From the beginning, the painter speaks sparingly to, and asks little of his distant and meditative muse. He doesn’t seem to see her beyond the canvas he’s working on. The story ends with him presenting his paintings of her at an exhibition, as she shyly tries to rectify the rift between who she is and the woman represented. But before that the reader is allowed a brief look into the model’s personal life, when she visits her mother, a character who comes into soft focus and is dealing with the ailments of age. The model’s silence and surface-level conversation here carries a heavier weight; the mother and her daughter seem at a loss for how to communicate. During the time spent together, they plant a flower in the mother’s garden, but it’s unclear how much either character connects to or grows from the interaction.
At this point in the story, Koch stops representing the characters entirely, only using speech bubbles within a thin grid as she documents their conversation and, as much, their silences. She has a command of prompting the viewer to hone in on small, important moments, not afraid to edit out nonessential information. There is no horror vacui here.
These moments beg the reader to consider what comprises identity.
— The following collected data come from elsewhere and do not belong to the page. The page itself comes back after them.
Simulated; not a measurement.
{"formula": "Ca4SiN4", "space_group": "P2_1/c", "property": "point defect", "of": {"defect": "Si vacancy"}, "method": {"name": "HSE06 supercell at one k-point, with the atoms held where r²SCAN left them after a search in PBEsol, and corrected for its size", "program": "VASP 6.6.1, with our DFT code for the band gap and the permittivities, and pydefect 0.10.1 for the correction"}, "notes": ["Charges from +4 to −4 were calculated, in a supercell of 72 atoms whose images lie 10.9 Å apart. There, at one mean-value k-point, away from Γ, VASP relaxed 73 defect structures with PBEsol, and then, with r²SCAN, the best at each charge that the defect held. A relaxation stops, often at its first step in the second functional, once it is predicted to gain under 4 meV more in the first or 8 meV in the second, and that gain is counted. One that runs out of steps may have up to 50 meV left. The size correction (after Kumagai and Oba) uses a static permittivity of 13.2 to 17.7 by axis.", "The remaining notes are on the crystal's structure and ground state.", "The gap in r²SCAN is typically 20 to 30% too narrow, by our tests."], "caution": "Some of these results are doubtful; see the notes after them.", "values": {"host_band_gap_eV": 2.46, "stable_charges": null, "transition_levels": [{"charges": "+4/+3", "above_valence_band_eV": 0.31, "below_conduction_band_eV": 2.15}, {"charges": "+3/+2", "above_valence_band_eV": 0.81, "below_conduction_band_eV": 1.65}, {"charges": "+2/+1", "above_valence_band_eV": 1.28, "below_conduction_band_eV": 1.18}, {"charges": "+1/-1", "above_valence_band_eV": null, "below_conduction_band_eV": null}, {"charges": "-1/-2", "above_valence_band_eV": 2.17, "below_conduction_band_eV": 0.3}]}, "structure": {"cell": {"a": 9.138, "b": 5.958, "c": 10.952, "beta": 116.29}, "sites": [["Ca", "4e", 0.0459, 0.0805, 0.3787], ["Ca", "4e", 0.149, 0.0776, 0.154], ["Ca", "4e", 0.3548, 0.6514, 0.2317], ["Ca", "4e", 0.4194, 0.244, 0.4563], ["Si", "4e", 0.233, 0.6464, 0.4516], ["N", "4e", 0.0941, 0.7458, 0.5114], ["N", "4e", 0.1626, 0.0684, 0.8256], ["N", "4e", 0.3001, 0.621, 0.8885], ["N", "4e", 0.3984, 0.5306, 0.6047]], "relaxed_in": "r²SCAN", "starting_structure": "a measured one from the Crystallography Open Database"}, "ground_state": {"method": "r²SCAN", "program": "our DFT code", "energy_above_hull_meV_per_atom": 0, "magnetic_order": "none"}, "notes_on_the_results": {"notes": ["VASP then ran HSE06 on nine of the defect's structures and on the perfect cell, with the atoms held. Those are the states that were stable in r²SCAN or might become so, and the hybrid hasn't tested any other charge. The valence-band top is the perfect cell's highest level, moved by r²SCAN's step from its k-point to the true top, and the gap of 2.5 eV is HSE06's by our DFT code.", "The study in r²SCAN has these doubts. The closed shell at a charge of 0 came out unstable beside a stable open one, from whose structure it wasn't started. So a lower form or spin of it may have been missed, and its energy and levels aren't settled. That charge may be the lowest in mid-gap, so the energy there isn't settled. The hybrid ran only on its structures, so a level beside a charge of 0 isn't settled here either.", "As the Fermi level rises through the gap, the defect's charge seems to go from +4 to +3, then +2, then +1, then −1, then −2. (+4/+3) lies 0.31 eV above the valence-band top and 2.15 eV below the conduction-band bottom. (+3/+2) lies 0.81 eV above the valence-band top and 1.65 eV below the conduction-band bottom. (+2/+1) lies 1.28 eV above the valence-band top and 1.18 eV below the conduction-band bottom. (+1/−1) isn't settled, and came out 1.63 eV above the valence-band top and 0.83 eV below the conduction-band bottom. It takes more than one electron at once (negative U), and there the charge 0 lies 0.60 eV higher. (−1/−2) lies 2.17 eV above the valence-band top and 0.30 eV below the conduction-band bottom.", "Counting from the valence-band top, the study from r²SCAN's energies, in the same gap, has (+4/+3) at 0.36 eV; (+3/+2) at 0.69 eV; (+2/+1) at 1.28 eV; (+1/−1) at 1.53 eV; (−1/−2) at 2.13 eV. Not all of that study's levels are settled.", "At a charge of −2, one Ca atom nearby moves 2.4 Å, into the empty site, and then has 4 N at 2.27 to 2.46 Å, and two N have formed a bond of 1.44 Å. At a charge of −1, with one unpaired electron and 85% of the atoms' spin on two N, one Ca atom nearby moves 2.2 Å towards the site, and then has 4 N at 2.24 to 2.48 Å, and two N have formed a bond of 1.35 Å. At a charge of +1, with one unpaired electron and 65% of the atoms' spin on five Ca and one N, one N atom nearby moves 2.1 Å, into the empty site, and then has 2 N at 1.33 Å. At a charge of +2, one N atom nearby moves 2.0 Å, into the empty site, and then has 2 N at 1.32 Å. At a charge of +3, with one unpaired electron and 68% of the atoms' spin on five Ca and three N, one N atom nearby moves 2.3 Å, into the empty site, and then has 2 N at 1.37 Å, while one other N atom moves 1.5 Å, and 4 atoms have between them formed 3 N–N bonds of 1.34 to 1.38 Å.", "At a charge of +3, HSE06 leaves a force of 1.5 eV/Å, net of any in the perfect cell, on an atom, so that state might gain up to some tenths of an eV by relaxing.", "At a charge of −2 or above, the vacancy's holes can bond the anions around it in many ways. So further starting structures brought those anions together, or moved one towards the empty site. The most promising new structures, if any, were also relaxed in r²SCAN, and count where it finds them clearly lower. A still lower one isn't ruled out. That near the conduction-band bottom, and at so high a charge, (−1/−2) may not lie in the gap at all, given the error of the correction for the cell's size.", "At a charge of −2 it has in effect become Ca on Si's site beside a vacancy of Ca. No barrier to that change was calculated, so a plain vacancy may persist, with other levels. Only the nearest neighbours are listed, so longer bonds may be left out.", "In the study in r²SCAN, the last hole at a charge of +4 is bound hardly more deeply, if at all, than one that traps itself in the perfect crystal, which gains 0.31 eV with its self-interaction avoided. So it may belong or pass to the host, and that charge may not be stable. HSE06 often makes so wide a gap too narrow, by a few tenths of an eV or, in the widest, by over 2 eV, so levels may lie further from one edge or both than is given, and one just inside the true gap may be missed.", "The remaining notes are on the crystal's structure and ground state.", "Learned potentials relaxed some other structures of this formula and put them higher, and DFT didn't calculate them, so one may still be lower."], "on_the_method": {"known_error": "This sort of defect wasn't checked systematically, but donors' levels deeper than 0.1 eV were 0.3 eV from measured ones on average, and anion vacancies' 0.5 eV."}}, "run_times": {"this_property": ["Our DFT code, r²SCAN single point (36 atoms, 24 k-points): 13 s on 4 vCPUs (Intel Xeon 6975P-C).", "Our DFT code, HSE06 single point (36 atoms, 24 k-points): 2.1 min on 32 vCPUs (AMD EPYC).", "Our DFT code, r²SCAN single point with band energies (36 atoms, 50 k-points, bands at 4 k-points): 9 s on 16 vCPUs (AMD EPYC).", "Our DFT code, r²SCAN DFPT Γ-point phonons, permittivity and Born charges with their ground state (36 atoms, 36 k-points, further k-points of its own for the field's response): 1.9 min on 16 vCPUs (AMD EPYC).", "pydefect, finite-size charge corrections, 80 runs: 2 to 4 s each on 4 vCPUs, summing to 3.4 min.", "Its runs, timed or not, include those on the perfect crystal, and the semilocal search for the defect's structures."]}}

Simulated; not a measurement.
{"formula": "LaSb3O9", "space_group": "Cmcm", "property": "relaxed structure and formation energy", "method": {"name": "r²SCAN", "program": "dft", "known_error": "On oxides and halides in our tests, it missed measured formation enthalpies by 0.07 eV per atom and volumes by 1% on average. Its competing phases and elements may have used any of our builds. Put on one zero, their energies agreed within 0.13 meV per atom in nine of ten, but about one magnetic run in fifty ended in another state."}, "notes": ["A learned potential took the relaxation's first steps, and DFT finished it. No distortion of lower symmetry was looked for, except any that an order of spins or orbitals brings, so the crystal may be unstable against one.", "The values with spin–orbit coupling rest on a further run, with no atom moved. All the others leave it out.", "The hull is built from a list of measured and predicted phases of these elements, in the same method. Most of those were relaxed by a learned potential and then loosely by DFT, which in a few left the potential's cell as it was.", "A label such as Sb1 counts that element's sites, in the structure's order.", "The formation energy is relative to double hcp La, rhombohedral Sb and O₂ molecules.", "Our list of phases has no other structure of this formula, so none was compared.", "The gap in r²SCAN is typically 20 to 30% too narrow, by our tests."], "structure": {"cell": {"a": 6.556, "b": 8.894, "c": 11.816}, "sites": [["La", "4c", 0, 0.2552, 0.25], ["Sb", "4a", 0, 0, 0], ["Sb", "8f", 0, 0.3783, 0.5917], ["O", "4c", 0, 0.5607, 0.25], ["O", "8f", 0, 0.1638, 0.6151], ["O", "8f", 0, 0.3961, 0.074], ["O", "16h", 0.196, 0.112, 0.0984]], "relaxed_in": "r²SCAN", "before_relaxation": {"source": "a measured one from the Crystallography Open Database", "space_group": "P2_1/m", "cell": {"a": 5.521, "b": 11.827, "c": 5.525, "beta": 107.26}, "sites": [["La", "2e", 0.2551, 0.25, 0.745], ["Sb", "2a", 0, 0, 0], ["Sb", "4f", 0.378, 0.5916, 0.6214], ["O", "2e", 0.561, 0.25, 0.438], ["O", "4f", 0.0857, 0.5985, 0.308], ["O", "4f", 0.1627, 0.615, 0.83], ["O", "4f", 0.3079, 0.0986, 0.087], ["O", "4f", 0.3992, 0.0746, 0.6046]]}}, "values": {"formation_energy_eV_per_atom": -2.013, "energy_above_hull_meV_per_atom": 0, "cohesive_energy_eV_per_atom": 4.87, "band_gap_eV": 2.45, "gap_is_direct": true, "least_direct_gap_eV": 2.45, "density_g_per_cm3": 6.25, "volume_Å3_per_atom": 13.25, "magnetic_order": "none", "formation_energy_with_spin_orbit_eV_per_atom": -2.004, "band_gap_with_spin_orbit_eV": 2.46, "least_direct_gap_with_spin_orbit_eV": 2.46, "dimensions_of_bonding": 3, "is_polar": false, "nearest_neighbours_Å": {"Sb–O": 1.93, "La–O": 2.43}, "neighbours": {"La": "7 O (2 at 2.43, 4 at 2.55 and 1 at 2.72 Å)", "Sb1 and Sb2": "6 O at 1.93 to 2.02 Å [SbO₆ octahedron, angles 79 to 103°]", "O1 and O4": "2 Sb at 1.95 to 2.00 Å (130 to 148° apart) and 1 La at 2.55 to 2.72 Å", "O2": "2 Sb at 1.93 and 1.99 Å (129° apart)", "O3": "2 Sb at 1.96 and 2.02 Å (101° apart) and 1 La at 2.43 Å"}, "shortest_distances_of_other_pairs_Å": {"Sb–Sb": 3.06, "La–Sb": 3.73}, "lowest_mixture_of_other_formulas": [{"formula": "Sb2O5", "space_group": "C2/c", "share_of_atoms": 0.538, "formation_energy_eV_per_atom": -1.415}, {"formula": "LaSbO4", "space_group": "P2_1/c", "share_of_atoms": 0.462, "formation_energy_eV_per_atom": -2.58, "structure_is_from": "the Materials Project"}], "energy_above_that_mixture_meV_per_atom": -60}, "measured": ["Measured at an unlisted temperature, in space group P2_1/m: a = 5.521 Å, b = 11.827 Å, c = 5.525 Å and β = 107.26° (Ok et al., Journal of Materials Chemistry, 2003; COD 7204724). The relaxed volume is the same. The relaxed crystal is more symmetric than the measured one: its cell's shape differs by strains of up to 0.1%, and its atoms are displaced by up to 0.03 Å.", "Measured on LaSb3O9 (P21/m): volume 13.25 Å³/atom (293 K, diffraction)."], "notes_on_the_results": {"notes": ["The crystal's relaxation began in space group P2_1/m with 26 atoms in the primitive cell, and ended within 0.03 Å of the higher symmetry of space group Cmcm.", "Through its 7 O, La shares edges with 4 Sb, and corners with 6 Sb. Through its 6 O, Sb1 shares edges with 2 La, and corners with 6 Sb (Sb–O–Sb 129 to 130°). Through its 6 O, Sb2 shares edges with 1 La and 1 Sb, and corners with 3 La and 4 Sb (Sb–O–Sb 129 to 148°).", "The relaxed crystal is itself among the listed phases, one from the Materials Project, and the Materials Project or the COD lists a sample in its space group.", "No moments survive from a start with parallel spins.", "The band gap is direct, at Γ."]}, "run_times": {"relaxation_and_ground_state": ["The learned potential PET-MAD, first guess at the structure, which DFT may not use (26 atoms): 14 s on 4 vCPUs (AMD EPYC).", "r²SCAN single point, 2 runs (26 atoms): 8 s (18 k-points) and 27 s (24 k-points, spin-polarised) on 4 vCPUs (AMD EPYC).", "r²SCAN relaxation, 2 runs (26 atoms): 14 s (24 k-points, 7 steps) and 15 s (120 k-points, 2 steps) on 16 vCPUs (AMD EPYC).", "r²SCAN single point with band energies (26 atoms, 24 k-points, bands at 94 k-points): 12 s on 16 vCPUs (AMD EPYC).", "r²SCAN single point with band energies (26 atoms, 24 k-points, bands at 5 k-points): 11 s on 4 vCPUs (AMD EPYC).", "r²SCAN+SOC single point with band energies (26 atoms, 18 k-points, bands at 12 k-points): 15 s on 16 vCPUs (AMD EPYC).", "Together these used 19 vCPU-minutes."]}}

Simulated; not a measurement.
{"formula": "NaNO2", "space_group": "Imm2", "property": "lattice thermal conductivity", "of": {"temperature_K": 600}, "method": {"name": "the phonons' Boltzmann equation with three-phonon, four-phonon and isotope scattering, and wave-like tunnelling between branches, on forces from r²SCAN", "program": "The DFT code, phono3py 4.13 and FourPhonon 1.3, with our own scripts for the force constants", "known_error": "In our tests near 300 K, some in PBEsol, crystals that were too anharmonic for this method or had imaginary modes came out at 0.3 to 4 times the measured value."}, "notes": ["Wavevectors q are in the reciprocal axes of the conventional cell.", "The remaining notes are on the crystal's structure and ground state.", "The gap in r²SCAN is typically 20 to 30% too narrow, by our tests."], "caution": "Some of these results are doubtful; see the notes after them.", "structure": {"cell": {"a": 3.489, "b": 5.388, "c": 5.515}, "sites": [["Na", "2a", 0, 0, 0], ["N", "2a", 0, 0, 0.464], ["O", "4d", 0, 0.196, 0.5876]], "relaxed_in": "r²SCAN", "starting_structure": "a measured one from the Crystallography Open Database"}, "values": {"conductivity_W_per_m_K": null}, "ground_state": {"method": "r²SCAN", "program": "dft", "energy_above_hull_meV_per_atom": 29, "magnetic_order": "none"}, "notes_on_the_results": {"notes": ["The conductivity isn't settled, since the calculation gives its phonons a mean width of 62.0% of their frequencies, counting none as over 100%, which is too wide for the method, whose limit is 8%. That width may be the method's error, since the crystal has stiff bonds, with phonons up to 1381 cm⁻¹, and where such bonds swing, as in a molecular ion, this method can overstate four-phonon scattering. Without four-phonon scattering, whose calculated rates are unsure once they are so high, the mean width would be 5.5%. The fitted force constants give no imaginary phonon.", "The solution itself came to 1.14 W/(m K), as a mean over directions. That and the figures below may be far off, and count as no values. In our tests, crystals that were too anharmonic mostly came out at 0.4 to 0.9 times their measured conductivities, but CuI at 4 times. The force constants were fitted to the forces in 192 randomly displaced supercells, with Born charges found by perturbation theory with r²SCAN.", "By direction, the solution came to 0.34 W/(m K) along a, 1.98 along b and 1.10 along c.", "The heat capacity is 2.80 MJ/(m³ K). In displacements as large as classical thermal motion's, the cubic forces are 26% of the harmonic ones. The strongest bonds set that figure, which says little of a loosely held atom. Over all the modes, most of which carry little heat, the phonons' widths are on average 62.0% of their frequencies, and would be 5.5% without four-phonon scattering. Four-phonon collisions make 61% of the scattering of those that carry the heat.", "Half of the heat is carried by phonons below 66 cm⁻¹, and nine tenths below 144, in a spectrum that reaches 1381 and whose widest gap runs from 299 to 838. Half is carried by free paths of over 1.2 nm, in modes that hold 1.1% of the heat capacity. Half is carried by phonons that are faster than 3.1 km/s, and half by those that live longer than 0.37 ps. These medians follow whichever modes still carry the heat, so more scattering can raise them. Those figures are of the mean over directions. In the worst one, half of the heat is carried by modes that hold 0.83% of the heat capacity, and the carriers' velocities have a median component that way of 1.8 km/s, and their lifetimes a median of 0.31 ps. In the best, those are 0.38%, 2.7 km/s and 0.48 ps.", "By frequency, in steps of 25 cm⁻¹ from zero, the shares of the heat are 11, 27, 20, 20, 10, 4, 2, 1 and 2%, with 3% above 225. By branch, counted from the lowest at each wavevector, the first 6 carry 18, 41, 30, 3, 1 and 1%, and the other 6 together 5%.", "These are the 8 modes with the largest shares of the heat on this mesh of 4,114 wavevectors, each with its number of equivalent wavevectors, its frequency, speed and lifetime, and their joint share: branch 3 at q = (0, 1/11, 1/11), ×4, 39 cm⁻¹, 4.9 km/s, 2.9 ps, 3.1%; branch 2 at q = (0, 1/11, 0), ×2, 14 cm⁻¹, 3.1 km/s, 8.4 ps, 2.1%; branch 3 at q = (1/17, 0, 1/11), ×4, 33 cm⁻¹, 4.8 km/s, 1.9 ps, 1.9%; branch 3 at q = (0, 1/11, 0), ×2, 31 cm⁻¹, 5.3 km/s, 2.5 ps, 1.9%; branch 3 at q = (0, 0, 1/11), ×2, 31 cm⁻¹, 5.5 km/s, 2.2 ps, 1.7%; branch 3 at q = (1/17, 1/11, 1/11), ×8, 43 cm⁻¹, 4.8 km/s, 0.92 ps, 1.6%; branch 2 at q = (1/17, 1/11, 0), ×4, 22 cm⁻¹, 2.3 km/s, 6.5 ps, 1.5%; branch 2 at q = (1/17, 0, 1/11), ×4, 23 cm⁻¹, 3.2 km/s, 3.2 ps, 1.4%. The modes nearest Γ also stand for the longer waves that the mesh misses, so their shares, and those of the lowest frequencies, depend on the mesh. The four-phonon rates are sampled at random, so the lifetime and share of a mode that is scattered mostly that way can be far off.", "It would be the same with one isotope of each element, and the same by relaxation times, which treat every collision as resisting the flow. Tunnelling between modes gives 76% of it, or 0.86 W/(m K), which is left out of the shares of the heat above. Our own correction for the longest sound waves, which phono3py's mesh samples poorly, gives 2% of the conductivity. In grains of 100 nm, whose walls scatter every phonon, it is 1.13 W/(m K), or 99% as much. That includes 0.86 W/(m K) of tunnelling, which was calculated again with the walls' scattering added to the modes' widths. Of the heat in those grains, tunnelling aside, half is carried below 68 cm⁻¹ and nine tenths below 147, and the lowest three branches carry 89%. With tunnelling, the conductivity within such a grain is 0.33 W/(m K) along a, 1.96 along b and 1.09 along c. Tunnelling isn't calculated again for the mean value with one isotope of each element, but is held at 0.86 W/(m K). No value is given without four-phonon scattering, since it came out over three times as high or unphysical, as can happen where a mode has almost no three-phonon decay on the mesh.", "By the fitted force constants, the lowest optical mode at Γ is 137 cm⁻¹, moving the atoms mostly along a, with 100% of its kinetic energy on O; and the lowest mode of the waves that double the cell, at q = (0, 1/2, 1/2), is 53 cm⁻¹, moving the atoms mostly along a, with 54% of its kinetic energy on O and 39% on Na. A mode can be low because its atoms are heavy, so these shares needn't show which atom is held most loosely.", "At 600 K its phonons are strongly damped. Heat then also shifts their frequencies, which is left out, and can change the value by a third or more. The widths and the four-phonon share may be too high, and the conductivity too low, since the crystal has stiff bonds, with phonons up to 1381 cm⁻¹, and where such bonds swing, as in a molecular ion, this method can overstate four-phonon scattering.", "A separate calculation of its harmonic spectrum, by frozen waves, found no imaginary mode at its own wavevectors."]}, "run_times": {"this_property": ["Drawing of randomly displaced supercells: 2 s on 4 vCPUs (AMD EPYC).", "r²SCAN single point, 196 runs: from 4 s (16 atoms, 12 k-points) to 13 s (32 atoms, 16 k-points) on 4 vCPUs (AMD EPYC), summing to 23 min.", "r²SCAN DFPT permittivity and Born charges with their ground state (4 atoms, 180 k-points, further k-points of its own for the field's response): 9 s on 4 vCPUs (AMD EPYC).", "phono3py and FourPhonon, phonon Boltzmann transport with three-phonon scattering and randomly sampled four-phonon processes, after a fit of force constants to given forces (4 atoms, 4,114 three-phonon q-points): 7.3 min on 16 vCPUs (AMD EPYC).", "Together these used 3.5 vCPU-hours."]}}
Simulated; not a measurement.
{"formula": "C14H17N3", "space_group": "P-1", "property": "effective masses", "method": {"name": "r²SCAN+rVV10 without spin–orbit coupling or phonons, as the bare bands' conductivity masses, averaged over each edge's carriers at 300 K", "program": "The DFT code and BoltzTraP2 26.3.1"}, "notes": ["A carrier's mass is the harmonic mean over directions.", "The distance to the next band is the least at one k-point, among the states within 0.1 eV of the edge.", "A density-of-states mass gives the effective density of states at 300 K, and can lie under the conductivity mass where a band isn't parabolic.", "Values are capped at 50 mₑ. A heavier mass is only rough, and the interpolation's noise can make it far too light.", "Coordinates of k are in the reciprocal axes of the conventional cell.", "The remaining notes are on the crystal's structure and ground state.", "In a crystal of molecules, the gap in r²SCAN+rVV10 was typically 35 to 45% narrower than by G₀W₀ in our tests."], "structure": {"cell": {"a": 7.443, "b": 8.746, "c": 9.918, "alpha": 79.48, "beta": 84.41, "gamma": 80.1}, "sites": [["C", "2i", 0.0457, 0.2709, 0.4866], ["C", "2i", 0.0487, 0.86, 0.7238], ["C", "2i", 0.1024, 0.924, 0.8407], ["C", "2i", 0.1192, 0.7911, 0.4965], ["C", "2i", 0.1601, 0.2635, 0.37], ["C", "2i", 0.1616, 0.857, 0.6064], ["C", "2i", 0.1952, 0.3357, 0.03], ["C", "2i", 0.1961, 0.7301, 0.2622], ["C", "2i", 0.2355, 0.1906, 0.1397], ["C", "2i", 0.2378, 0.7903, 0.3747], ["C", "2i", 0.2831, 0.4648, 0.7897], ["C", "2i", 0.316, 0.3181, 0.899], ["C", "2i", 0.3372, 0.3243, 0.355], ["C", "2i", 0.396, 0.8605, 0.3595], ["H", "2i", 0.0089, 0.0295, 0.8608], ["H", "2i", 0.0881, 0.3221, 0.5675], ["H", "2i", 0.0519, 0.3534, 0.0067], ["H", "2i", 0.1059, 0.8375, 0.9355], ["H", "2i", 0.1404, 0.4892, 0.7636], ["H", "2i", 0.2156, 0.4403, 0.0687], ["H", "2i", 0.2376, 0.9568, 0.8142], ["H", "2i", 0.2207, 0.0846, 0.1014], ["H", "2i", 0.2839, 0.9101, 0.5999], ["H", "2i", 0.2893, 0.2163, 0.8586], ["H", "2i", 0.3128, 0.5679, 0.8263], ["H", "2i", 0.3475, 0.381, 0.4422], ["H", "2i", 0.3495, 0.4096, 0.2609], ["H", "2i", 0.3755, 0.174, 0.1692], ["H", "2i", 0.3694, 0.4517, 0.6955], ["H", "2i", 0.4513, 0.2274, 0.3537], ["H", "2i", 0.4603, 0.2936, 0.9221], ["N", "2i", 0.1132, 0.1977, 0.2655], ["N", "2i", 0.16, 0.6826, 0.1675], ["N", "2i", 0.4744, 0.0791, 0.6521]], "relaxed_in": "r²SCAN+rVV10", "starting_structure": "a measured one from the Crystallography Open Database"}, "values": {"electron_mass_mₑ": 7.5, "electron_masses_by_direction_mₑ": {"at 25° from [10−1]": 4.9, "at 8° from [101]": 5.4, "normal to the ac plane": "over 50"}, "electron_density_of_states_mass_mₑ": 7.3, "effective_density_of_conduction_states_at_300_K_per_cm3": 4.9e+20, "conduction_bottom_at": "zone-boundary point k = (0, 0, 0.5)", "distance_to_the_next_conduction_band_eV": 0.06, "hole_mass_mₑ": 14, "hole_masses_by_direction_mₑ": {"at 19° from [10−1]": 9.5, "at 3° from [101]": 12, "at 13° from the normal to the ac plane": 28}, "hole_density_of_states_mass_mₑ": 6.9, "effective_density_of_valence_states_at_300_K_per_cm3": 4.6e+20, "valence_top_at": "zone-boundary point k = (0, 0, 0.5)", "distance_to_the_next_valence_band_eV": 0.04}, "ground_state": {"method": "r²SCAN+rVV10", "program": "dft", "energy_above_hull_meV_per_atom": 166, "magnetic_order": "none"}, "notes_on_the_results": {"notes": ["Electrons, whose edge lies at the zone-boundary point k = (0, 0, 0.5): 4.93 mₑ at 25° from [10−1], 5.44 at 8° from [101] and 88 normal to the ac plane, with a harmonic mean of 7.54. Their density-of-states mass, with all bands and valleys, is 7.29 mₑ. At the edge's own wavevector, the next band lies 0.07 eV higher. Among the states within 0.1 eV of the edge, that vertical distance falls to about 0.06 eV."], "on_the_method": {"known_error": "We have no test on crystals of molecules or on bands as narrow as its electrons' and holes', whose masses depend strongly on the functional, and whose real carriers often hop as small polarons."}}, "run_times": {"this_property": ["r²SCAN+rVV10 single point with band energies, 5 runs (68 atoms, 18 k-points): from 5 s (bands at 1 k-point) to 85 s (bands at 320 k-points) on 16 vCPUs, summing to 3.3 min.", "BoltzTraP2, band interpolation and Boltzmann transport (68 atoms, 4 bands, 304 irreducible k-points): 4 s on 4 vCPUs (Intel Xeon).", "Together these used 53 vCPU-minutes."]}}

Is it how we are considered, or how we are observed? Is it in the representations and records left behind? Or in our gestures and attempts to connect with others? The model brought her mother flowers, which may represent guilt at her infrequent visits. Later, she is the one given a flower at the opening of the painter’s show. Here the offering signifies she did something important: she was an integral part of the painting, not just a form. It’s a self-affirming moment and the model glows, Koch employing a gorgeous, muted red color wash.
Earlier in Impressions, the model had noted, “It’s almost like he doesn’t see me … I’m just a shape.” Her gift received at the end shows that a person is never that simple, or easy to represent. Something both Koch and Mukai know well.